The New Facebook: What Brands Should Know
The New Facebook: What Fashion, Lifestyle, Beauty and Luxury Consumer Products Should Know
Facebook now has 800 million users, and on Thursday, CEO and founder Mark Zuckerburg proved to marketers, retailers and consumers why all Facebook does in (in the words of DJ Khaled) “Win, Win, Win No Matter What.”
The following article and my marketing insights specifically address Zuckerburg’s keynote presented:
Deeper Engagement + Deeper Sharing = Real-Time Serendipity
Social networks are ubiquitous tools that people will use to connect. –Mark Zuckerberg
Better User Experiences: Facebook is following the model that most social marketers haven been calling for sometime–focus on engagement, not just growth. Zuckerberg noted that the future of social networks will be related to growth through moving towards openness and transparency. Facebook changes to their open graph hope to bring the best of the web (Tumblr, Path, GetGlue) all together and create almost frictionless social experiences.
Users can share their personal experiences wherever they go by creating one-click permissions–automatic additions of apps to keep user actions in sync. Facebook’s permissions dialogue redesign is following the trend that Amazon has laid down in one click ordering. Since Facebook already has the connections in place, the future of social media relies in social apps, depth of engagement with those apps and their users sharing their lives with people in their social graph (those that they’re connected with online and offline).

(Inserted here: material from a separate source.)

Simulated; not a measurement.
{"material": "Fd-3m Ge(110) on F-43m GaP(110)", "family": "junctions of semiconductors and insulators", "design": {"substrate": "GaP", "film": "Ge", "fit": 1}, "method": "One abrupt interface between two stoichiometric slabs in vacuum, at 0 K, with the film strained to the substrate. Indices are on the axes of each space group's standard setting. Each crystal was relaxed beforehand in r²SCAN+rVV10 in VASP. The learned potential PET-MAD ranked its faces and endings, and with D3 chose the arrangement, and but for magnetic metals and some other magnets set the film's thinning and inner displacements and each slab's far face, which DFT holds as they are. r²SCAN+rVV10 in our DFT code (PAW, 480 eV, dipole correction) relaxed up to 6 Å on each side of the interface, and the same atoms of each slab alone, for up to three pairs of endings. The values are those of the pair with the highest work of separation less the cost of its two cuts, which is the potential's less what the bare slabs gain in DFT. Band edges are those of the unstrained bulk crystals in HSE06, plus any spin–orbit shift from r²SCAN in VASP, lined up by the atoms' potentials in each slab's middle, and followed to the interface along any field there.", "check_against_measurements": {"summary": "The valence offsets were compared with published measurements on 103 pairs, whatever face was measured, and the conduction offsets on 40, many of them derived from measured gaps. They were 0.91 and 0.93 eV off (root mean square). Half of the valence offsets were within 0.38 eV, but 19 missed by over 1 eV, and the worst by 3.9 eV. Sorted afterwards, those with a face that is said to be made neutral by a partly filled plane, or with a warning of a field, did no better than predicting no change, and those with a gap of over 6 eV were about 1.2 eV off. The work and the dipole are unchecked. About a fifth of the library was added after this comparison: most of its magnets, ordered alloys and semimetals, every crystal of over 24 atoms, and those with Pr, Nd or a noble gas.", "properties": {"valence offset": {"bar": "missed, with a mean error in a change of 0.92 eV, against a bar of 0.35 and 1.76 for predicting no change", "least_change_taken_as_resolved": "0.95 eV"}, "conduction offset": {"bar": "missed, with a mean error in a change of 0.70 eV, against a bar of 0.35 and 1.42 for predicting no change", "least_change_taken_as_resolved": "0.95 eV"}}}, "known_limit": "Our DFT code often warns that a k-mesh, which is shifted off Γ, lacks the crystal's symmetry. For 107 bulk crystals with that warning, the HSE06 gaps were within 0.1 eV of VASP's. Its effect on the slabs is untested.", "warnings": ["Nothing tests how far the two crystals would react in time, or whether this interface could be grown. Other faces, endings or oxygen contents can give very different values."], "caution": "Some of these results are doubtful; see the notes after them.", "substrate": {"formula": "GaP", "space_group": "F-43m", "lattice_lengths_A": [5.434, 5.434, 5.434], "face": "(110)", "cells_in_the_ending": 1, "outer_planes_before_relaxing": "GaP, GaP at 1.9 Å", "on_the_relaxed_bare_face": "each element's outermost atom lies at a depth of 0.0 Å for P and 0.6 Å for Ga", "hse06_gap_eV": 2.21, "r2scan_rvv10_gap_without_spin_orbit_coupling_eV": 1.79, "spin_orbit_coupling_included": true, "bare_ionisation_energy_eV": 5.75, "bare_electron_affinity_eV": 3.54}, "film": {"formula": "Ge", "space_group": "Fd-3m", "lattice_lengths_A": [5.658, 5.658, 5.658], "face": "(110)", "cells_in_the_ending": 1, "outer_planes_before_relaxing": "Ge₂, Ge₂ at 2.0 Å", "note": "The lattice lengths are the unstrained crystal's, and the bare levels the strained film's.", "hse06_gap_eV": 0.67, "r2scan_rvv10_gap_without_spin_orbit_coupling_eV": 0.44, "spin_orbit_coupling_included": true, "bare_ionisation_energy_eV": 4.68, "bare_electron_affinity_eV": 4.01}, "fit": "1 cell of Ge(110) on 1 of GaP(110), with [1-10] along [1-10], in 20.9 Å² and 44 atoms; the film is strained by −4.0% and −4.0% in the plane and +3.0% along its normal", "values": {"valence_offset_eV": 1.23, "conduction_offset_eV": -0.31, "work_of_separation_J_per_m2": 2.29, "shortest_distance_across_A": 2.35, "interface_dipole_eV": 0.16, "alignment": "straddling (type I), with the lower conduction edge in Ge and the higher valence edge in Ge"}, "standard_errors": {}, "definitions": {"valence_offset_eV": "The film's valence edge less the substrate's.", "conduction_offset_eV": "The film's conduction edge less the substrate's.", "work_of_separation_J_per_m2": "The energy to part the interface into two relaxed slabs, with the film still strained.", "shortest_distance_across_A": "The shortest distance between an atom of the substrate and one of the film.", "interface_dipole_eV": "How far joining raises the film's levels against the substrate's, from where a common vacuum level puts them."}, "search": ["the learned potential PET-MAD, with D3's dispersion, relaxed 32 placings, and has a work of separation of 2.29 J/m² for this one", "GaP ends, before relaxing and in one cell of its face, in GaP, GaP at 1.9 Å", "Ge ends, before relaxing and in one cell of its face, in Ge₂, Ge₂ at 2.0 Å", "the far face of Ge, away from the interface, is capped with hydrogen, which the count of atoms includes"], "other_endings": [], "bonding": "shortest distance across 2.35 Å (Ge–P, the film's atom first); contacts within 1.17 times their covalent radii and 0.7 Å of both atoms' shortest: Ge–P 4.8 per nm² at 2.35 Å, Ge–Ga 4.8 per nm² at 2.42 Å", "structure": {"cell_A": [[3.843, 0.0, 0.0], [0.0, 5.434, 0.0], [0.0, 0.0, 56.0]], "symbols": "Ga P Ga P Ga P Ga P Ga P Ga P Ga P Ga P Ga P Ga P Ge Ge Ge Ge Ge Ge Ge Ge Ge Ge Ge Ge Ge Ge Ge Ge Ge Ge Ge Ge Ge Ge H H", "substrate_atoms": 20, "positions_from_the_learned_potential_A": [[1.92, 2.34, 7.99], [3.84, 1.2, 7.39], [3.84, 0.0, 9.44], [1.92, 4.08, 9.53], [1.92, 2.7, 11.46], [3.84, 1.34, 11.42], [0.0, 0.0, 13.35], [1.92, 4.08, 13.35], [1.92, 2.72, 15.28], [0.0, 1.36, 15.28], [0.0, 0.0, 17.2], [1.92, 4.08, 17.2], [1.92, 2.72, 19.12], [0.0, 1.36, 19.12], [0.0, 5.43, 21.02], [1.92, 4.08, 21.04], [1.92, 2.7, 22.94], [3.84, 1.36, 22.94], [0.0, 0.04, 24.86], [1.92, 4.12, 24.85], [3.84, 1.57, 47.42], [1.92, 2.98, 47.42], [1.92, 4.27, 45.37], [0.0, 0.27, 45.37], [0.0, 1.56, 43.31], [1.92, 2.98, 43.31], [1.92, 4.28, 41.26], [3.84, 0.26, 41.26], [3.84, 1.56, 39.2], [1.92, 2.98, 39.2], [1.92, 4.28, 37.14], [3.84, 0.26, 37.14], [3.84, 1.56, 35.08], [1.92, 2.98, 35.07], [1.92, 4.28, 33.01], [3.84, 0.26, 33.01], [3.84, 1.56, 30.96], [1.92, 2.99, 30.95], [1.92, 4.28, 28.89], [0.0, 0.28, 28.91], [3.84, 1.49, 26.81], [1.92, 2.92, 26.85], [0.0, 0.59, 48.6], [1.92, 3.96, 48.61]], "relaxed_positions_A": [[1.92, 2.34, 7.99], [3.84, 1.2, 7.39], [3.84, 0.0, 9.44], [1.92, 4.08, 9.53], [1.92, 2.7, 11.46], [3.84, 1.34, 11.42], [0.0, 0.0, 13.35], [1.92, 4.08, 13.35], [1.92, 2.72, 15.28], [0.0, 1.36, 15.28], [0.0, 0.0, 17.2], [1.92, 4.08, 17.2], [1.92, 2.72, 19.12], [0.0, 1.36, 19.12], [0.0, 5.43, 21.04], [1.92, 4.08, 21.05], [1.92, 2.71, 22.97], [3.84, 1.36, 22.95], [-0.0, 0.04, 24.89], [1.92, 4.12, 24.87], [3.84, 1.57, 47.4], [1.92, 2.98, 47.4], [1.92, 4.27, 45.35], [0.0, 0.27, 45.35], [0.0, 1.56, 43.29], [1.92, 2.98, 43.3], [1.92, 4.27, 41.24], [3.84, 0.26, 41.24], [3.84, 1.56, 39.18], [1.92, 2.98, 39.18], [1.92, 4.27, 37.12], [3.84, 0.26, 37.12], [3.84, 1.56, 35.06], [1.92, 2.98, 35.06], [1.92, 4.27, 33.0], [3.84, 0.26, 33.0], [3.84, 1.56, 30.96], [1.92, 2.97, 30.95], [1.92, 4.28, 28.89], [-0.0, 0.26, 28.92], [3.84, 1.48, 26.84], [1.92, 2.9, 26.88], [0.0, 0.59, 48.59], [1.92, 3.95, 48.59]], "largest_force_eV_per_A": 0.026}, "notes_on_the_results": {"warnings": ["Alone, the slab of Ge has states deep in its gap, as a face that isn't fully reconstructed does. Its bare levels, the dipole and the work may therefore be far from a real surface's, and so may the line-up where the crystals hardly bond."]}, "run_times": ["structure search with the learned potential PET-MAD and D3 (44 atoms): 102 s on 16 vCPUs (AMD EPYC).", "r²SCAN+rVV10 potentials and edges of a bulk crystal in our DFT code, 2 runs (2 atoms): 3 s each on 16 vCPUs (AMD EPYC).", "HSE06 band edges of a bulk crystal in our DFT code, 2 runs (2 atoms): 4 to 8 s each on 16 vCPUs (AMD EPYC, Intel Xeon).", "r²SCAN+rVV10 relaxation of a slab in our DFT code, 3 runs (20 to 44 atoms): 21 to 72 s each on 16 vCPUs (AMD EPYC, Intel Xeon).", "r²SCAN+rVV10 single point of a slab in our DFT code, 3 runs (20 to 44 atoms): 8 to 47 s each on 16 vCPUs (AMD EPYC)."]}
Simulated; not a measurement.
{"formula": "Ti2WO6", "space_group": "C2/m", "property": "phonon spectrum", "method": {"name": "harmonic phonons by finite displacements in r²SCAN+U", "program": "The DFT code for the forces and phonopy 4.13 for the interpolation, with our own scripts for the force constants and sums", "known_error": "In our tests of r²SCAN on magnetic insulators, mostly with a U, the highest optical frequency at Γ, without any longitudinal shift, was typically 1% from the measured one and at worst 35% (17 crystals), and the entropy, which lacks the spins' part, up to 22% too low (4)."}, "notes": ["The force constants are from frozen waves at 8 distinct wavevectors, on a superlattice that is at least 8 Å across.", "Its magnetic state has less symmetry than its space group, as has any distortion that comes with it, which can split modes, and where it makes two kinds of one named point, the softer is listed.", "The LO–TO splitting is from Born charges and ε∞ found by perturbation theory with PBEsol+U, on the crystal as relaxed in PBEsol+U, with a U of 6.2 eV on W, so the longitudinal modes and the highest frequency are less sure than the rest.", "The optical frequencies at Γ are without the shift of the longitudinal modes.", "On a superlattice under 10 Å across the displacements may be off by 5% or more, since it has few of the long waves on which they rest.", "The sums over the modes are given whether or not the crystal survives to each temperature, and leave out anharmonicity, thermal expansion and the spins' part.", "An instability between the calculated wavevectors could be missed, as could a weak one to a uniform strain.", "The Debye temperature is that of a Debye spectrum with the same mean frequency, and can lie far from the usual one, which rests on the sound waves.", "The dispersion's lines are in the reciprocal axes of the conventional cell, and run from Γ up to the wave that doubles the primitive cell. A point with * is interpolated, which is least sure for the lowest branches, and can make a real mode imaginary. At ζ = 0 the longitudinal modes have their shift for that direction. On a superlattice under 10 Å across, a low mode with * can be off by half or more, as one was in our test of HfVGe. The moments make some equivalent directions unlike. Each line is only one of those, and its indices don't say which.", "Wavevectors q are in the reciprocal axes of the conventional cell. After ≡ comes the shortest equivalent one.", "The values leave out spin–orbit coupling.", "The remaining notes are on the crystal's structure and ground state.", "The gap in r²SCAN+U may be too narrow, but a U on Mo or W can also open a gap in a crystal that is really a metal.", "The magnetic orders were compared without spin–orbit coupling, which is strong on W, and can change which is lowest.", "r²SCAN+U can choose the wrong magnetic order, or give one to a crystal that really has none.", "With a U, an order of the d orbitals can distort a crystal far more than it really does."], "caution": "Some of these results are doubtful; see the notes after them.", "values": {"has_imaginary_modes": false, "highest_frequency_cm-1": 735, "optical_frequencies_at_gamma_cm-1": [58, 195, 209, 222, 249, 250, 290, 309, 342, 376, 381, 415, 418, 426, 438, 441, 448, 460, 502, 529, 562, 605, 620, 721], "highest_longitudinal_frequency_at_gamma_cm-1": 735, "frequencies_at_zone_boundary_cm-1": {"q = (1, 0, 1/2) ≡ (0, 1, 1/2)": [72, 91, 145, 160, 190, 220, 237, 276, 310, 322, 330, 338, 372, 386, 417, 418, 420, 425, 446, 466, 470, 514, 517, 558, 664, 698, 701], "q = (1, 0, 0) ≡ (0, 1, 0)": [84, 121, 130, 136, 174, 205, 257, 275, 293, 306, 341, 349, 356, 385, 402, 411, 430, 442, 453, 467, 492, 509, 554, 574, 662, 707, 735], "q = (0, 0, 1/2)": [84, 142, 147, 183, 184, 193, 218, 228, 246, 246, 280, 379, 402, 408, 421, 422, 435, 450, 455, 468, 510, 530, 555, 564, 601, 698, 714], "q = (1/2, 1/2, 1/2)": [94, 112, 134, 160, 188, 231, 246, 265, 284, 304, 322, 335, 358, 392, 414, 422, 431, 441, 449, 450, 469, 498, 521, 550, 680, 686, 709], "q = (1/2, 1/2, 0)": [108, 111, 130, 146, 195, 211, 263, 277, 287, 288, 338, 348, 372, 377, 406, 425, 437, 438, 458, 489, 494, 513, 541, 561, 680, 684, 716]}, "dispersion_cm-1": {"(ζ, 0, 0)": {"ζ = 0": [0, 0, 0, 58, 195, 222, 248, 249, 290, 309, 342, 374, 381, 385, 415, 426, 438, 441, 447, 460, 501, 502, 562, 605, 620, 708, 721], "ζ = 1/2*": [83, 121, 140, 148, 178, 208, 267, 267, 296, 307, 327, 328, 379, 382, 414, 421, 437, 439, 458, 481, 511, 514, 529, 562, 679, 685, 716], "ζ = 1": [84, 121, 130, 136, 174, 205, 257, 275, 293, 306, 341, 349, 356, 385, 402, 411, 430, 442, 453, 467, 492, 509, 554, 574, 662, 707, 735]}, "(0, ζ, 0)": {"ζ = 0": [0, 0, 0, 58, 209, 222, 248, 250, 290, 309, 342, 376, 381, 388, 418, 426, 438, 441, 448, 460, 475, 529, 562, 605, 618, 721, 735], "ζ = 1/2*": [64, 87, 100, 138, 183, 213, 223, 242, 306, 310, 353, 366, 378, 402, 407, 414, 427, 432, 446, 465, 481, 522, 553, 587, 644, 719, 735], "ζ = 1": [84, 121, 130, 136, 174, 205, 257, 275, 293, 306, 341, 349, 356, 385, 402, 411, 430, 442, 453, 467, 492, 509, 554, 574, 662, 707, 735]}, "(0, 0, ζ)": {"ζ = 0": [0, 0, 0, 58, 195, 211, 249, 250, 253, 290, 309, 342, 379, 381, 415, 425, 426, 438, 441, 460, 502, 519, 562, 605, 620, 709, 721], "ζ = 1/4*": [69, 86, 89, 117, 210, 217, 227, 233, 251, 269, 294, 360, 386, 401, 414, 427, 428, 443, 448, 464, 507, 524, 558, 587, 612, 705, 716], "ζ = 1/2": [84, 142, 147, 183, 184, 193, 218, 228, 246, 246, 280, 379, 402, 408, 421, 422, 435, 450, 455, 468, 510, 530, 555, 564, 601, 698, 714]}}, "density_of_states": {"bin_width_cm-1": 40, "percent_of_modes": [0, 1, 7, 6, 3, 6, 7, 7, 7, 9, 12, 10, 7, 5, 2, 1, 3, 7, 1]}, "mean_frequency_cm-1": 377, "mean_frequency_by_element_cm-1": {"Ti": 292, "W": 166, "O": 441}, "debye_temperature_of_the_mean_frequency_K": 724, "widest_gap_cm-1": 0, "zero_point_energy_meV_per_atom": 70.2, "vibrational_free_energy_meV_per_atom": {"50 K": 70, "100 K": 69, "200 K": 62, "298 K": 48, "600 K": -30, "1000 K": -189}, "vibrational_entropy_J_per_K_mol_atoms": {"50 K": 0.8, "100 K": 3.4, "200 K": 10.3, "298 K": 17.0, "600 K": 31.8, "1000 K": 43.9}, "isochoric_heat_capacity_J_per_K_mol_atoms": {"50 K": 2.0, "100 K": 6.2, "200 K": 14.3, "298 K": 18.7, "600 K": 23.0, "1000 K": 24.2}, "isochoric_specific_heat_at_298_K_J_per_g_K": 0.448, "mean_on_site_force_constant_N_per_m": {"Ti": 311, "W": 387, "O": 203}, "rms_displacement_along_one_axis_at_298_K_Å": {"Ti": 0.077, "W": 0.051, "O": 0.068}, "rms_displacement_along_one_axis_at_0_K_Å": {"Ti": 0.042, "W": 0.026, "O": 0.052}, "rms_displacement_by_axis_at_298_K_Å": {"Ti": {"a": 0.077, "b": 0.071, "c": 0.083}, "W": {"a": 0.05, "b": 0.053, "c": 0.048}, "O": {"a": 0.068, "b": 0.068, "c": 0.069}}}, "structure": {"cell": {"a": 5.029, "b": 8.639, "c": 4.423, "beta": 90.74}, "sites": [["Ti", "4g", 0, 0.3354, 0], ["W", "2c", 0, 0, 0.5], ["O", "4i", 0.3442, 0, 0.2352], ["O", "8j", 0.166, 0.1675, 0.7626]], "relaxed_in": "r²SCAN+U (U = 1.4 eV on Ti and 3 eV on W)", "starting_structure": "a calculated one from the Alexandria database"}, "ground_state": {"method": "r²SCAN+U", "program": "dft", "energy_above_hull_meV_per_atom": 56, "magnetic_order": "ferromagnetic"}, "notes_on_the_results": {"notes": ["The zone's boundary is listed only where a wave doubles the cell. The softest mode there has 63% of its kinetic energy on W and 31% on Ti.", "The spectrum has no gap wider than 6 cm⁻¹.", "The forces are those of its calculated ferromagnetic order at 0 K.", "Its d or f orbitals are ordered, and how its modes split depends on which of their states the search found.", "The remaining notes are on the crystal's structure and ground state.", "The crystal's structure is within 0.1 Å of space group P-31m.", "The crystal's relaxation began in space group P-31m with 9 atoms in the primitive cell, and didn't keep that symmetry.", "The gap depends on the magnetic order: on the k-points of the final runs in r²SCAN+U, an order with opposed spins at +1.7 meV per W has a gap about 0.5 eV wider than the given order's."]}, "run_times": {"this_property": ["r²SCAN+U single point, 136 runs (spin-polarised): from 32 s (9 atoms, 640 k-points) to 2.4 min (18 atoms, 320 k-points) on 16 vCPUs (AMD EPYC), summing to 3.1 h.", "PBEsol+U single point, 5 runs (9 atoms, spin-polarised): from 5 s (64 k-points, light settings) to 23 s (512 k-points) on 4 vCPUs, summing to 48 s.", "PBEsol+U search for the lowest filling of the orbitals, 2 runs (9 atoms, 36 k-points, spin-polarised, light settings): 3 to 19 s each on 4 vCPUs (AMD EPYC).", "PBEsol+U relaxation (9 atoms, 216 k-points, spin-polarised, 9 steps): 30 s on 4 vCPUs (AMD EPYC 9R45).", "PBEsol+U relaxation (9 atoms, 448 k-points, spin-polarised, 2 steps): 10 s on 16 vCPUs (AMD EPYC).", "PBEsol+U single point with band energies (9 atoms, 448 k-points, bands at 643 k-points, spin-polarised): 4 s on one H100 GPU.", "PBEsol+U single point with band energies, 2 runs (9 atoms, 448 k-points, spin-polarised): 46 s (bands at 24 k-points) and 51 s (bands at 15 k-points) on 4 vCPUs (Intel Xeon).", "PBEsol+U DFPT permittivity and Born charges with their ground state (9 atoms, 448 k-points, 896-point k-mesh for the field's response in a reduced basis, 2,016-point k-mesh for the sum of the electric susceptibility, spin-polarised): 3.2 min on 16 vCPUs (AMD EPYC).", "phonopy, phonon spectrum and thermal properties from given force constants (9 atoms): 5 s on 4 vCPUs (AMD EPYC).", "phonopy, phonon density of states from given force constants (9 atoms): 4 s on 4 vCPUs (AMD EPYC).", "phonopy, phonon dispersion from given force constants (9 atoms): 1 s on 4 vCPUs (Intel Xeon).", "Together these used 50 vCPU-hours and 4 s of an H100."]}}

Streamlined Mobile Integration: During the week of September 11th, Facebook experienced 1/2 billion users in one day. Since Facebook’s launch, Zuckerburg noted that mobile Facebook users have grown by five time since the platform has launched: Facebook averages 350 million mobile users per month. These two statistics show that mobile and social are integrating fast and the changes to Facebook are based on this merge.
The Impact Facebook Changes Are Going To Have On Users
Timelines: What We Love. What We Fear.
According to Zuckerberg, “People feel intense ownership over profile. People have invested a ton of time to tell their personal story and have made the profile the best way to express who [they] are.”
Zuckerburg noted that a profile is the first five minutes of an introduction to a person, their stream is the next 15 minutes. For strangers or friends, the new Timeline, the heart of the Facebook experience, will serve as the next few hours. Since people have spent years expressing the stories of their life, the new Facebook Timelines seek to serve as an expression point where important events doesn’t fall off a cliff. Instead, they keep going and a historical archive exists.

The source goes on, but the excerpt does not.